Robber barons and moonshine: This show about the road to Hades is a hell of a good time

MUSICAL THEATRE
Hadestown ★★★★
Her Majesty's Theatre, until July 6
Ancient Greek and Roman myths involving the underworld tend to agree on the ease with which mortals can find the road to hell. In Anais Mitchell's folk-musical Hadestown – a retelling of the legend of Orpheus and Eurydice, draped in a distinctly American mythos and musicality – the road becomes a railway line, and Hades a pinstripe-suited robber baron, whose train ferries denizens of jazz-age speakeasies to 'eternal overtime' in a factory at the end of the line.
The other point on which the myths agree is how difficult the underworld is to escape.
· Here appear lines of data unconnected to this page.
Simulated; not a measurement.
{"formula": "BaZnF4", "space_group": "Cmc2_1", "property": "the elastic constants, and the bulk, shear and Young's moduli", "method": {"name": "small strains, starting from the crystal as relaxed in BEEF-vdW", "program": "VASP 6.6.1", "run_in": "BEEF-vdW", "as_run": ["VASP strained the relaxed crystal, in BEEF-vdW."], "by_quantity": ["bulk modulus: BEEF-vdW, Hill's mean"], "in_general": "The cell is strained slightly along each independent direction, its atoms are relaxed, and the elastic constants are read from the stresses, in the ground state's own method and magnetic order. The moduli are Hill's means for a dense polycrystal at 0 K. They say how a perfect crystal gives at first, and nothing of when it yields or breaks. Our DFT code, VASP or ABINIT gives the forces and stresses, and our own scripts fit the constants to them. Outside our DFT code they also relax the atoms, and they correct VASP's stress for its cutoff."}, "notes": ["VASP strained the relaxed crystal, in BEEF-vdW."], "structure": {"cell": {"a": 4.283, "b": 15.022, "c": 5.985}, "sites": [["Ba", "4a", 0, 0.149, 0], ["Zn", "4a", 0, 0.414, 0.0416], ["F", "4a", 0, 0.0788, 0.5619], ["F", "4a", 0, 0.3019, 0.2375], ["F", "4a", 0, 0.3363, 0.7679], ["F", "4a", 0, 0.4697, 0.3746]], "relaxed_in": "BEEF-vdW", "starting_structure": "a measured one from the Crystallography Open Database"}, "values": {"bulk_modulus_in_GPa": 53, "shear_modulus_in_GPa": 22, "Young's_modulus_in_GPa": 57}, "notes_on_the_results": {"notes": ["Elastic constants in GPa (atoms relaxed under strains of about 1%, x along a and y in the plane of a and b): C₁₁ = 107, C₁₂ = 37.8, C₁₃ = 55.4, C₂₂ = 67.0, C₂₃ = 32.3, C₃₃ = 71.0, C₄₄ = 13.8, C₅₅ = 38.2, C₆₆ = 25.0.", "A polycrystal, by Hill's mean: bulk modulus 52.7 GPa, shear modulus 21.7 GPa, Young's modulus 57.2 GPa, Poisson's ratio 0.32."]}, "run_times": {"this_calculation": ["The learned potential PET-OMat, finite-difference Hessian to precondition DFT's relaxation, 7 runs (12 atoms): 9 to 12 s each on 4 vCPUs (Intel Xeon), summing to 75 s.", "VASP, BEEF-vdW relaxation in a fixed cell for the elastic constants, 7 runs (12 atoms, 135 k-points): from 3.5 min (2 steps) to 11 min (4 steps) on 16 vCPUs, summing to 47 min.", "Together these used 12 vCPU-hours."]}}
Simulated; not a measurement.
{"formula": "CsKPdCl6", "space_group": "P312", "property": "spin–orbit splittings at the band edges", "method": {"name": "r²SCAN with spin–orbit coupling", "program": "dft", "known_error": "In our tests on 11 semiconductors with no atom heavier than tellurium, r²SCAN's split-off energies were typically 5% under the measured ones (in Carrier and Wei, arXiv:cond-mat/0403409), while its gaps are usually too narrow, and its spin splittings have had only one test against measurement (Sakano et al., arXiv:1205.3005)."}, "notes": ["The bands, and so the gap, were made self-consistent with spin–orbit coupling, with no atom moved.", "Coordinates of k are in the reciprocal axes of the conventional cell.", "The remaining notes are on the crystal's structure and ground state.", "In our tests on compounds of Rh, Ir, Pd, Pt or Au with oxygen or a halogen, the gap in r²SCAN+rVV10 was typically 30 to 50% narrower than HSE06's, which may itself be too wide."], "values": {"r²SCAN_gap_without_the_coupling_eV": 1.88, "r²SCAN_gap_with_the_coupling_eV": 1.88, "valence_top_at": "M", "conduction_bottom_at": "near k = (0.67, −0.33, 0.12)", "valence_spin_splitting_meV": 0, "valence_spin_splitting_coefficient_α_eV_Å": "under 0.05", "conduction_spin_splitting_meV": 4}, "structure": {"cell": {"a": 7.36, "c": 6.611}, "sites": [["Cs", "1a", 0, 0, 0], ["K", "1d", "1/3", "2/3", 0.5], ["Pd", "1f", "2/3", "1/3", 0.5], ["Cl", "6l", 0.4114, 0.0749, 0.7057]], "relaxed_in": "r²SCAN+rVV10", "starting_structure": "a calculated one from the Alexandria database"}, "ground_state": {"method": "r²SCAN+rVV10", "program": "dft", "energy_above_hull_meV_per_atom": 139, "magnetic_order": "none"}, "notes_on_the_results": {"notes": ["Without the coupling, neither edge is a threefold level that lies clear of the other bands, so no split-off energy is given.", "Spins at the valence edge: the band's two branches lie within 1 meV of each other. Near M they have no splitting that is linear in k, or one with a coefficient under 0.05 eV Å. The fit gives about 0.019, which is too small to be resolved here.", "Spins at the conduction edge: the band's two branches lie 4.0 meV apart. The edge is a valley away from the k-points at which time reversal makes them meet, so it has no linear coefficient."]}, "run_times": {"this_property": ["r²SCAN single point, 2 runs (9 atoms): 11 s (36 k-points) and 19 s (150 k-points) on 4 vCPUs (Intel Xeon).", "r²SCAN single point with band energies, 2 runs (9 atoms, 36 k-points): 22 s (bands at 40 k-points) and 24 s (bands at 50 k-points) on 4 vCPUs (Intel Xeon).", "r²SCAN+SOC single point with band energies (9 atoms, 36 k-points, with a search for the band edges over many further k-points): 25 s on 16 vCPUs (Intel Xeon).", "Together these used 12 vCPU-minutes."]}}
"Its top is a structure with the whole precursor held where its way in between the inhibitors was hardest in the learned potential. That top, and so the barrier, are those of getting in between the inhibitors, and not of the change in bonds.", "The search moved inhibitors by up to 4.0 Å across the face, and the energies include that. No barrier to those moves was calculated, so the layer may block more than this shows."]}}, {"equation": "[C₆H₁₇N₂Si]* + Ru(tmm)(CO)₃ → [C₆H₁₇N₂Si]Ru(tmm)(CO)₂* + CO, where the inhibitor's group is in square brackets", "doubts": ["Some of these results are doubtful; see the notes after them."], "r²SCAN+rVV10": {"top_eV": 1.41, "reaction_energy_with_the_by_product_in_the_gas_eV": 0.87}, "notes_on_the_results": {"doubts": ["Its saddle wasn't followed down to the reactants and the products."]}}]}}, "precursor_on_a_layer_with_one_molecule_missing": {"Ru(0001)": {"cell": "1.57 nm², with 152 atoms in the slab and its layer, 2×2 k-points and a cutoff of 540 eV", "not_searched": ["No further reaction was searched, since in the learned potential the precursor reacts freely with the face itself."], "whole_molecule": {"held_by": "bonding of its C to the face's Ru, bonding of its O to the face's Ru and bonding of its Ru to the face's Ru", "shortest_distances_Å": {"its C to the face's Ru": 2.04}, "height_of_its_Ru_above_the_undisturbed_layer's_highest_heavy_atom_Å": -2.4, "bader_charge_of_the_bound_molecule_e": -1.74, "binding_energy_eV": {"r²SCAN+rVV10": -3.38, "rev-vdW-DF2": -2.74, "optB88-vdW": -2.5, "spread": "0.88 eV (26%)"}, "vibrations": "estimated", "desorption": {"log10_prefactor_per_second_at_250_C": 18.2, "log10_rate_constant_per_second": {"r²SCAN+rVV10": [-22.3, -14.6, -9.3], "rev-vdW-DF2": [-14.8, -8.5, -4.2], "optB88-vdW": [-11.8, -6.1, -2.2], "spread": [10.5, 8.5, 7.1]}}}, "fastest_reaction_by_r²SCAN+rVV10_at_250_C": {"equation": "Ru(tmm)(CO)₃ → Ru(tmm)(CO)₂* + CO*", "doubts": ["Some of these results are doubtful; see the notes after them."], "sort": "scission of its Ru–CO bond", "lengths_at_its_top_Å": {"Ru–C, parting": 2.69}, "barrier_eV": {"r²SCAN+rVV10": 0.08, "rev-vdW-DF2": 0.05, "optB88-vdW": -0.13, "spread": "0.21 eV"}, "top_eV": {"r²SCAN+rVV10": -3.3, "rev-vdW-DF2": -2.7, "optB88-vdW": -2.62, "spread": "0.68 eV (21%)"}, "reaction_energy_eV": {"r²SCAN+rVV10": -3.5, "rev-vdW-DF2": -2.9, "optB88-vdW": -2.75, "spread": "0.75 eV (21%)"}, "vibrations": "from the clean face and estimated", "log10_prefactor_per_second_at_250_C": 13.1, "notes_on_the_results": {"doubts": ["A constrained structure stands in for its transition state, so its rate is rough. By r²SCAN+rVV10 at 250 °C its product mostly falls back, so its rate rests on the assumed further step, and would be higher if that is quicker, as when its parts move apart on the metal or one of them desorbs.", "Its top is a structure with a sum of its reacting bonds' lengths held where DFT's own scan along that was highest."]}}, "log10_rate_of_the_fastest_reaction_per_site_per_second": {"r²SCAN+rVV10": [1.5, 1.2, 1.0], "rev-vdW-DF2": [1.9, 1.5, 1.3], "optB88-vdW": [3.0, 2.4, 2.1], "spread": [1.5, 1.2, 1.1]}}}, "comparison": {"about": "These are calculated steps on ideal slabs, and no forecast of whether or where a film grows, even where the methods agree. A rule that we built on such steps called 22 of 50 published cases of selective deposition rightly (44%), where always saying “no selectivity” gets 25. What follows comes from the same states as the rates above. The precursor's uptake is how often an empty site gains it for at least a second. Where the bound molecule stays that long, every collision is assumed to count, less any that a calculated saddle before that state turns back. Otherwise it's the collisions times the chance of its likeliest reaction that leaves its central atom there. It has a range where a product can fall back or carry that atom off, or where the whole molecule, if it ignored its neighbours, would fill most sites but leaves within a second, as the further step that uses that state up takes a second or no time. By our own criterion the inhibitor stays where a lone molecule takes the layer's form within 100 s at 100 Pa, and then can't return to the gas within a second. A form that loses an H to a metal, or an acidic one to a bare metallic nitride's N or a metal's adsorbed O (whose hop to the metal is assumed), stays instead unless it's over 0.2 eV uphill in free energy, with that H adsorbed or gone as H₂ at 0.1 Pa, and always where we lack the H's energy. The layer is then taken to be complete, unless heat removes one of its molecules, or takes one over the top of a scission on a metal, within a second, which may only thin it, and the precursor then has no rate. Where no form stays the surface is taken to be clean, and where only another form does, whose layer wasn't calculated, the precursor has no rate. A layer is full by our own cut-off on what a further molecule gains, and a missing molecule's site is as it was before the inhibitor came. Further bonds, cross-links and reactions of a molecule's leftover ligands are left out, and only a few sorts of loss were searched.", "the_inhibitor's_fate": {"Ru(0001)": {"note": "These leave out its decomposition, which has no calculated rate.", "r²SCAN+rVV10": ["stays unless it decomposes", "stays unless it decomposes", "stays but may not fill its layer"], "rev-vdW-DF2": ["stays unless it decomposes", "stays but may not fill its layer", "stays but may not fill its layer"], "optB88-vdW": ["stays unless it decomposes", "stays but may not fill its layer", "stays but may not fill its layer"]}, "AlN": {"r²SCAN+rVV10": ["reacts too slowly to stay", "reacts too slowly to stay", "reacts too slowly to stay"], "rev-vdW-DF2": ["reacts too slowly to stay", "reacts too slowly to stay", "reacts too slowly to stay"], "optB88-vdW": ["reacts too slowly to stay", "reacts too slowly to stay", "reacts too slowly to stay"], "HSE06-D3(BJ)": ["reacts too slowly to stay", "reacts too slowly to stay", "reacts too slowly to stay"], "ωB97M-V": ["reacts too slowly to stay", "reacts too slowly to stay", "reacts too slowly to stay"]}}, "log10_of_the_precursor's_uptake_on_Ru(0001)_over_that_on_AlN": {"without the inhibitor": {"r²SCAN+rVV10": [19.8, 16.8, 14.6], "rev-vdW-DF2": [20.4, 17.3, 15.1], "optB88-vdW": [16.9, 14.4, 12.6], "spread": [3.5, 2.9, 2.5]}, "with a full layer wherever the inhibitor stays": {"r²SCAN+rVV10": [11.3, 8.9, 7.2], "rev-vdW-DF2": [7.7, 6.0, 4.8], "optB88-vdW": [5.0, 3.7, 2.9], "spread": [6.3, 5.2, 4.3]}, "with one molecule missing from each such layer": {"r²SCAN+rVV10": [19.8, 16.8, 14.6], "rev-vdW-DF2": [20.4, 17.3, 15.1], "optB88-vdW": [16.9, 14.4, 12.6], "spread": [3.5, 2.9, 2.5]}}, "at_250_C": {"the inhibitor": "By r²SCAN+rVV10, on Ru(0001) the inhibitor stays unless it decomposes, and on AlN it reacts too slowly to stay. On Ru(0001) H₂ removes a better-held molecule of the layer in about 10^-2 s (C₆H₁₇N₂Si* + H₂ → SiMe₂(NMe₂)₂ + H*, +0.6 eV), which may only thin it, as it's crowded. What that leaves can differ from the calculated gap. On Ru(0001) each of its molecules keeps a reactive group on its Si, whose further reactions are left out. On Ru(0001) no rate is given for the layer's loss by heat. The film's own surface is like Ru(0001), so in this model further doses of the inhibitor would fare on the film as they do there.", "without the inhibitor": "By r²SCAN+rVV10, on Ru(0001) the precursor binds by 4.2 eV and stays, and is assumed to be taken up at every collision, which is an upper limit, as any barrier on its way in is left out. On Ru(0001) its bound state already has a bond far longer than in the gas, and so is partly reacted. On AlN the precursor is taken up by reacting (Ru(tmm)(CO)₃ → Ru(tmm)(CO)₂* + CO), at under 10^-10 s⁻¹. On AlN that reaction may have an easier way than the one that is given, so the rate may be too low. Its calculated uptake is at least tenfold faster on Ru(0001) by all 3 methods.", "with a full layer wherever the inhibitor stays": "By r²SCAN+rVV10, on Ru(0001) the precursor is taken up by reacting (Ru(tmm)(CO)₃ → C₇H₅O₃Ru* + H*, by C–H scission), at about 10^-4 s⁻¹. On Ru(0001) the inhibitors move aside by up to 3.2 Å, with no barrier calculated for that, so the layer may block more than this. On Ru(0001) part of that reaction's way has no calculated top, so the rate may be too high. On Ru(0001) that holds only if the H that it loses doesn't return, which is unlikely unless it reacts further, as the step is uphill in free energy even with that H gone as H₂. On AlN the precursor is taken up by reacting (Ru(tmm)(CO)₃ → Ru(tmm)(CO)₂* + CO), at under 10^-10 s⁻¹. On AlN that reaction may have an easier way than the one that is given, so the rate may be too low. Its calculated uptake is at least tenfold faster on Ru(0001) by all 3 methods. It's under 10^-4 s⁻¹ on both by rev-vdW-DF2 and optB88-vdW.", "with one molecule missing from each such layer": "By r²SCAN+rVV10, on Ru(0001) the precursor binds by 3.4 eV and stays, and is assumed to be taken up at every collision, which is an upper limit, as any barrier on its way in is left out. On AlN the precursor is taken up by reacting (Ru(tmm)(CO)₃ → Ru(tmm)(CO)₂* + CO), at under 10^-10 s⁻¹. On AlN that reaction may have an easier way than the one that is given, so the rate may be too low. Its calculated uptake is at least tenfold faster on Ru(0001) by all 3 methods."}}, "run_times": {"about": "Measured hours of all the calculations that this pair draws on, most of which other records share. A card is a GPU.", "programs": ["dft", "dft", "PET-MAD-S 1.6.0", "simple-dftd3 1.7"], "r²SCAN+rVV10": {"core_hours": 1367.68, "card_hours": 0.46}, "rev-vdW-DF2": {"core_hours": 177.26}, "optB88-vdW": {"core_hours": 179.8}, "HSE06-D3(BJ)": {"core_hours": 0.14, "card_hours": 0.13}, "ωB97M-V": {"core_hours": 0.47, "card_hours": 0.2}, "searches, and other runs": {"core_hours": 492.33, "card_hours": 0.25}}}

As Dryden put it in his translation of Virgil's Aeneid:
The gates of hell are open night and day;
Smooth the descent, and easy is the way:
But to return, and view the cheerful skies,
In this the task and mighty labour lies.
We know that Orpheus will fail, that a fatal glance backward will condemn Eurydice to the underworld forever, but the tragic love story swells with every repetition and Christine Anu's Hermes – glam emcee in this steampunk adaptation – is determined they're going to tell it anyway.
If Hadestown is too schematic to provide much emotional depth or tragic catharsis, it is musically superior to most Broadway blockbusters. This production delivers Mitchell's score (which started as a concept album and bloomed into a stage show) with propulsive catchiness and assurance.
It's usually billed as a folk-musical, though the range of popular music referenced is much wider than that term suggests.
Anu unleashes brassiness for the opening scene-setter, Road to Hell. Adrian Tamburini's Hades has a gravelly, embittered bass with dark country vibes going on – infernal shades of Johnny Cash or Nick Cave or even Tom Waits lurking in the low notes.